ASSIGNED TASK 1 =
Using the proposal on the PYRAMID library, answer these short questions:
(a) Under which program was the tool developed?
(b) In what language is PYRAMID written?
(c) Which project, modeling surface deformation for active tectonics and other Solid Earth processes, has used the tool?
ASSIGNED TASK 2 =
In one to three sentences, explain why the proposal on the PYRAMID library calls its work "relevant to the goals of the program".

EXCERPT PROVIDED =

|
|
|
Enhancing the Pyramid Parallel Unstructured Adaptive Mesh Refinement Library
|
|
|
| The objective of this proposal is to introduce significant and relevant enhancements to the PYRAMID parallel unstructured adaptive mesh refinement library. Developed under the ESTO Computational Technologies Program, this freely available tool is currently used for large-scale mesh generation and solution adaptive mesh refinement for Earth and space science applications. More than 100 downloads of the current version of the tool exist, but there is growing interest in the research, commercial and private sector for additional functionallity to be incorporated into the tool. This proposal will add such features including improved memory usage, support for commercial mesh generator formats such as NASTRAN, IDEAS, Solidworks, and Unigraphics, full implementation of the C interface, a web tutorial for on-line training, additional improvements to mesh coarsening routines, retrofitting of 3D features to the 2D version, and parallel I/O support. AISR has supported similar activities for other AMR too development in the past so this proposal is relevant to the goals of the program.
The work will be accomplished by redesigning aspects of the central data structure to more effectively handle memory usage while providing support for unstructured adaptive mesh coarsening (based on techniques of R. Lohner) with quality control. (Quality control prevents creation of elements with poor geometry as the mesh structure changes.) Translators will be generated to support the commercial mesh generation formats, routines will be added to the C-interface library since PYRAMID is written in Fortran 95, and large-scale I/O will be managed using either HDF-5 and/or aspects of MPI-IO. No new numerical techniques need to be added to the library.
This work is significant to the objectives of the solicitation as it is cross-cutting and bridges NASA SMD interests in Earth and Space science. One of the major challenges facing these communities involves modeling and interpretation of data from observational measurements. As missions are planned, and as results are obtained, achieving analysis goals will depend on coupling physics-based solvers with advanced mesh/grid infrastructure tools for parallel computers, such as Project Columbia and others. This ranges from understand Earthquake science to modeling of space physics phenomena. We have, for example, used this tool as part of the Quakesim project that models surface deformation for active tectonics and other Solid Earth processes. Such a capability is directly relevant to the development of an InSAR analysis system as large-scale adaptive grids, when coupled with geophysics solvers, can assimilate InSAR measurements to model deformation processes. It has also been used for magnetosphere flow modeling as part of Earth-Sun system simulation models as well as problems in structural mechanics engineering.
This proposal responds to the following NASA strategic objective: Conduct a program of research and technology development to advance Earth observation from space, improve scientific understanding, and demonstrate new technologies with the potential to improve future operational systems. |
|
|

SOURCE MATERIAL =
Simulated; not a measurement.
{"material": "Pm-3m PrB₆(111) on R-3c TeO₃(0001)", "family": "metals on semiconductors and insulators", "design": {"substrate": "TeO3", "film": "PrB6", "fit": 1}, "method": "One abrupt interface between two stoichiometric slabs in vacuum, at 0 K, with the film strained to the substrate. Indices are on the axes of each space group's standard setting. Each crystal was relaxed beforehand in r²SCAN+rVV10 in VASP. The learned potential PET-MAD ranked its faces and endings, and with D3 chose the arrangement, and but for magnetic metals and some other magnets set the film's thinning and inner displacements and each slab's far face, which DFT holds as they are. r²SCAN+rVV10 in our DFT code (PAW, 480 eV, dipole correction) relaxed up to 6 Å on each side of the interface, and the same atoms of each slab alone, for up to three pairs of endings. The values are those of the pair with the highest work of separation less the cost of its two cuts, which is the potential's less what the bare slabs gain in DFT. Band edges are those of the unstrained bulk crystals in HSE06, plus any spin–orbit shift from r²SCAN in VASP, lined up by the atoms' potentials in each slab's middle, and followed to the interface along any field there.", "check_against_measurements": {"summary": "The barriers were compared with published measurements on 249 pairs, whatever face was measured and with a pair's two barriers related by its measured gap, and were 0.45 eV off for electrons and 0.53 for holes (root mean square), with the largest misses on wide gaps. Their differences between two substrates under one metal beat predicting none, though for electrons only narrowly without the gaps of over 5 eV, but those between two metals on one substrate didn't: they were 0.44 eV off against 0.38, though 70% of those measured at 0.2 eV or more had the right sign. The works were compared with those of 62 pairs, mostly from liquid drops on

RESPONSE 1 =
(a) The ESTO Computational Technologies Program
(b) Fortran 95
(c) The Quakesim project

RESPONSE 2 =
The proposal calls its work relevant because AISR has supported similar activities in the past for the development of other AMR tools.